With the economies of developed countries picking up, India risks being left behind as concerns grow over its economy and the viability of investing in its markets and companies.
Investors are now turning their attention back to the US and Western Europe as the economic giants start to come round from five years in a virtual coma. The life support of quantitative easing has worked to a degree, but with that now being wound down there is less cash sloshing around and emerging markets are missing out. Despite some very stringent rules controlling the flow of rupee out of the country, India has been unable to stop its currency plunging this year.
But India’s biggest problem is what underlies this malaise: corruption and cronyism. The country has seen its economy grow to the point where its major companies have stretched out into the rest of the world. Foreign investment has in turn been invited into the region, but with that investment has come a level of scrutiny that has revealed the extent just how corrupt India’s economy is.
Many will argue it has always been there, but the level of scrutiny and foreign investment has not. India has to reform and take an iron grip on this corruption or risk losing further confidence from investors. Until this is solved investors will continue to pull out of the country.
Almost every day there is a story about corruption in the Indian media. Sectors such as mining, real estate and telecoms have been particularly affected.
Given the improving economic news in the developed world, foreign investors will be eager to find a more secure and trustworthy place for their money.
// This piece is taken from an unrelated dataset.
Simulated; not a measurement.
{"formula": "CaY2ZrO6", "space_group": "R3", "property": "point defect", "of": {"defect": "Y on Ca's site"}, "method": {"name": "r²SCAN supercell at one k-point, searched from several starting structures in PBEsol, corrected for its size, and set against HSE06's band edges", "program": "VASP 6.6.1, with our DFT code for the band edges and the permittivity, and pydefect 0.10.1 for the correction"}, "notes": ["Charges from +1 to −3 were calculated, in a supercell of 60 atoms whose images lie 10.0 Å apart. There, at one mean-value k-point, away from Γ, VASP relaxed 21 defect structures with PBEsol, and then, with r²SCAN, the best at each charge that the defect held. A relaxation stops, often at its first step in the second functional, once it is predicted to gain under 4 meV more in the first or 8 meV in the second, and that gain is counted. One that runs out of steps may have up to 50 meV left. The size correction (after Kumagai and Oba) uses a static permittivity of 14.8 to 15.3 by axis.", "This Y has its usual valence at a charge of +1, so at −2 the last electrons may be trapped on the host's atoms beside it. Only the nearest neighbours are listed, so longer bonds may be left out. Where Y has a partly filled d shell, its levels are less sure, since r²SCAN misplaces such a shell. HSE06 often makes so wide a gap too narrow, by a few tenths of an eV or, in the widest, by over 2 eV, so levels may lie further from one edge or both than is given, and one just inside the true gap may be missed. The edges' error also passes into the formation energies of charged states, and of those with a shallow or localised carrier.", "The remaining notes are on the crystal's structure and ground state.", "The gap in r²SCAN is typically 20 to 30% too narrow, by our tests."], "caution": "Some of these results are doubtful; see the notes after them.", "structure": {"cell": {"a": 5.707, "c": 14.949}, "sites": [["Ca", "3a", 0, 0, 0], ["Y", "3a", 0, 0, 0.2188], ["Y", "3a", 0, 0, 0.7207], ["Zr", "3a", 0, 0, 0.5086], ["O", "9b", 0.01, 0.3697, 0.7807], ["O", "9b", 0.0586, 0.6748, 0.2741]], "relaxed_in": "r²SCAN", "starting_structure": "a calculated one from the Alexandria database"}, "values": {"host_band_gap_eV": 6.23, "stable_charges": null, "transition_levels": [{"charges": "+1/0", "above_valence_band_eV": 5.34, "below_conduction_band_eV": 0.89, "kind": "electron localised at the defect"}, {"charges": "0/-1", "above_valence_band_eV": null, "below_conduction_band_eV": null}, {"charges": "-1/-2", "above_valence_band_eV": null, "below_conduction_band_eV": null}], "formation_energy_with_fermi_level_at_valence_band_top_eV": {"+1": -4.54, "0": 0.8, "-1": null, "-2": 12.94, "-3": 19.25}, "formation_energy_with_fermi_level_in_mid_gap_eV": -1.43, "growth_for_these_energies": {"favours_the_defect": "most", "chemical_potentials_from_elements_at_0_K_eV": {"Y": -1.23, "Ca": -0.9}, "in_equilibrium_with": ["the phases into which the crystal would decompose, in its place", "solid Y₂O₃ from the Materials Project", "solid CaZrO₃ from the Materials Project", "solid ZrO (structure by analogy)", "solid Y₄Zr₃O₁₂ from the Materials Project"]}, "opposite_growth": {"chemical_potentials_from_elements_at_0_K_eV": {"Y": -8.03, "Ca": -5.38}, "in_equilibrium_with": ["the phases into which the crystal would decompose, in its place", "O₂ gas at 1000 K and 1 bar", "solid Y₂O₃ from the Materials Project", "solid CaZrO₃ from the Materials Project", "solid Ca₂ZrO₄ (structure by analogy)"], "adds_to_formation_energy_eV": 2.31}, "unpaired_electrons": {"+1": 0, "0": 1, "-2": 1}, "capture_of_a_carrier": {"charge_before": 0, "captures": "hole", "zero_phonon_line_eV": 5.34, "relaxation_energy_eV": 1.0, "mean_phonon_energy_meV": 66, "huang_rhys_factor": 15.2, "classical_barrier_to_nonradiative_capture_eV": 4.72, "emission_peak_if_radiative_eV": 4.34, "emission_width_at_300_K_eV": 0.65}}, "ground_state": {"method": "r²SCAN", "program": "our DFT code", "energy_above_hull_meV_per_atom": 43, "magnetic_order": "none"}, "notes_on_the_results": {"notes": ["Aligned by the mean electrostatic potential, HSE06's valence-band top lies 0.75 eV below r²SCAN's, and its conduction-band bottom 0.30 eV above r²SCAN's, whose gap is 5.17 eV with the supercell's settings. Unless it is said below, a deep level stays put while those edges move, so its depth changes by that edge's shift.", "At the level (+1/0) the electron is localised on a single Zr (one with 6 O neighbours). Its energy is taken from the orbital that it fills, in the distorted cell with that orbital empty, since r²SCAN would spread it out, and moves with the conduction-band bottom from r²SCAN to HSE06. The level (−1/−2) isn't given: a further hole may well be held like the one before it, but this method can't show how deeply.", "At a charge of +1, it has 6 O at 2.22 to 2.38 Å, where Ca had 6 O at 2.29 to 2.46 Å. At a charge of −2, with one unpaired electron and 58% of the atoms' spin on one Zr, it has 6 O at 2.21 to 2.69 Å, where Ca had 6 O at 2.29 to 2.46 Å, and lies 0.3 Å off the site. At a charge of 0 the defect has the localised electron. 67% of its orbital is on one Zr. The Zr's 6 bonds to O, of 2.08 to 2.17 Å, change by between −0.01 and +0.14 Å.", "These energies put the crystal 43 meV per atom above its competing phases of other formulas, so it is taken as level with them, which narrows the chemical potentials' range or fixes them.", "At a charge of 0 the defect can capture a hole from the valence-band top, which frees 5.34 eV. The atoms then move, by 1.6 amu^½ Å in mass-weighted distance, and give 1.00 eV to phonons, so the emission peaks at 4.34 eV. Of that relaxation, 0.36 eV is the correction for the cell's size, mostly for the ions' polarisation beyond it. The motion and its forces are only those within the cell. By the forces that set off that motion, the phonons' mean energy is 66 meV, and so the Huang–Rhys factor is 15. That makes the band 0.60 eV wide at half its height in the cold, and 0.65 eV at 300 K. The two states' parabolas cross 4.7 eV up, which is the classical barrier to capture without light. Any error in HSE06's gap passes into these energies. Stiff modes rule the phonons' mean energy, so the Huang–Rhys factor is a lower bound. The hole is taken from its band's edge, though by this method it first traps itself in this crystal, by 0.76 eV, which would lower the zero-phonon line by as much. In our tests in GaN, this method's emission peaks were 0.15 to 0.9 eV too low.", "At a charge of −1 the extra electrons spread widely from each of the search's usual starting structures that settled in PBEsol, whose conduction band lies too low. A DX centre isn't ruled out.", "These further numbers aren't settled. A state at a charge of −1 isn't counted, since this method can't put a further, loosely held electron on the same footing as the trapped first one. If it is counted, then by r²SCAN's own states, at +1, 0, −1, −2 and −3, without the trapped one, the metastable (−1/−2) lies 1.02 eV below the conduction-band bottom, and (+1/−2) lies 0.40 eV below the conduction-band bottom. A carrier in a wide orbital is counted from its band edge there, and moves with it from r²SCAN to HSE06. The energy of so spread an electron depends on the cell. At its one k-point, the perfect crystal's lowest empty level lies 0.12 eV above the conduction-band bottom.", "There is only a bound on the energy at a charge of −1, so the levels on either side aren't settled. By this method an electron also traps itself in the perfect crystal, by 0.60 eV, so no more than the rest of its depth binds it to the defect.", "These numbers aren't settled, and are only for information. The charges that came out stable are +1, 0 and −2. With the Fermi level at the valence-band top, the formation energy came out at 12.69 eV or less at a charge of −1. A bound isn't a run's energy, but that of the next charge with a weakly bound carrier added. Counted from the valence-band top, the runs put the level (0/−2) at 6.07 eV.", "O₂ is taken as no richer than at 1000 K and 1 bar, and all else is at 0 K. With the Fermi level less than 4.54 eV above the valence-band top its energy is below zero, so it would form until it had pushed the Fermi level back."], "on_the_method": {"known_error": "This sort of defect wasn't checked systematically, but donors' levels deeper than 0.1 eV were 0.4 eV from measured ones on average, and anion vacancies' 0.6 eV; formation energies were 0.5 eV off for Schottky and Frenkel pairs, nearly all in halides, and a like calculation of neutral oxygen vacancies was 0.8 eV off."}}, "run_times": {"this_property": ["Our DFT code, r²SCAN single point (10 atoms, 4×4×4 k-mesh): 6 s on 4 vCPUs (AMD EPYC).", "Our DFT code, HSE06 single point with band energies (10 atoms, 50 k-points, bands at 6 k-points): 74 s on 16 vCPUs (AMD EPYC).", "Our DFT code, r²SCAN single point with band energies (10 atoms, 5×5×5 k-mesh, bands at 4 k-points): 5 s on 4 vCPUs (AMD EPYC).", "Our DFT code, r²SCAN DFPT Γ-point phonons, permittivity and Born charges with their ground state (10 atoms, 4×4×4 k-mesh, further k-points of its own for the field's response): 19 s on 16 vCPUs (AMD EPYC).", "pydefect, finite-size charge corrections, 29 runs: 2 to 4 s each on 4 vCPUs (AMD EPYC), summing to 75 s.", "Its runs, timed or not, include those on the perfect crystal, and any on an element, but not those behind its hull of competing phases."]}}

The continual diet of corruption has battered the image of India as a reliable investment destination and low investor confidence has led to less capital formation, less employment, less tax collection and less consumption. All of these have a combined effect on driving the decline of the rupee.
India has benefited from the poor performance of the US and Europe in recent years and from liquidity given by the US Federal Reserve and the UK’s central bank. But now it is payback time.
During the good times the Indian government had a chance to take stock and implement much-needed economic reforms, especially in the manufacturing sector. But it did nothing. Time is now running out to implement these changes to stay ahead of the other emerging markets.
India cannot rely on its cost-effectiveness for much longer, it has to invest in its infrastructure and skills to find a new advantage on the world stage. The increased competition and slipping competitiveness has hit Indian manufacturing exports and has has seen a surge in the import of manufactured items, in turn increasing the current account deficit for the country. An increased current account deficit depletes India’s foreign exchange reserves and pushes the decline of the rupee further.
Ironically the falling rupee is good news for exporters, and maybe this is India’s best hope. With reforms to address corruption and reinvigorate manufacturing, a strong export sector could turn the economy around. But this will require proper government intervention which still seems a way off.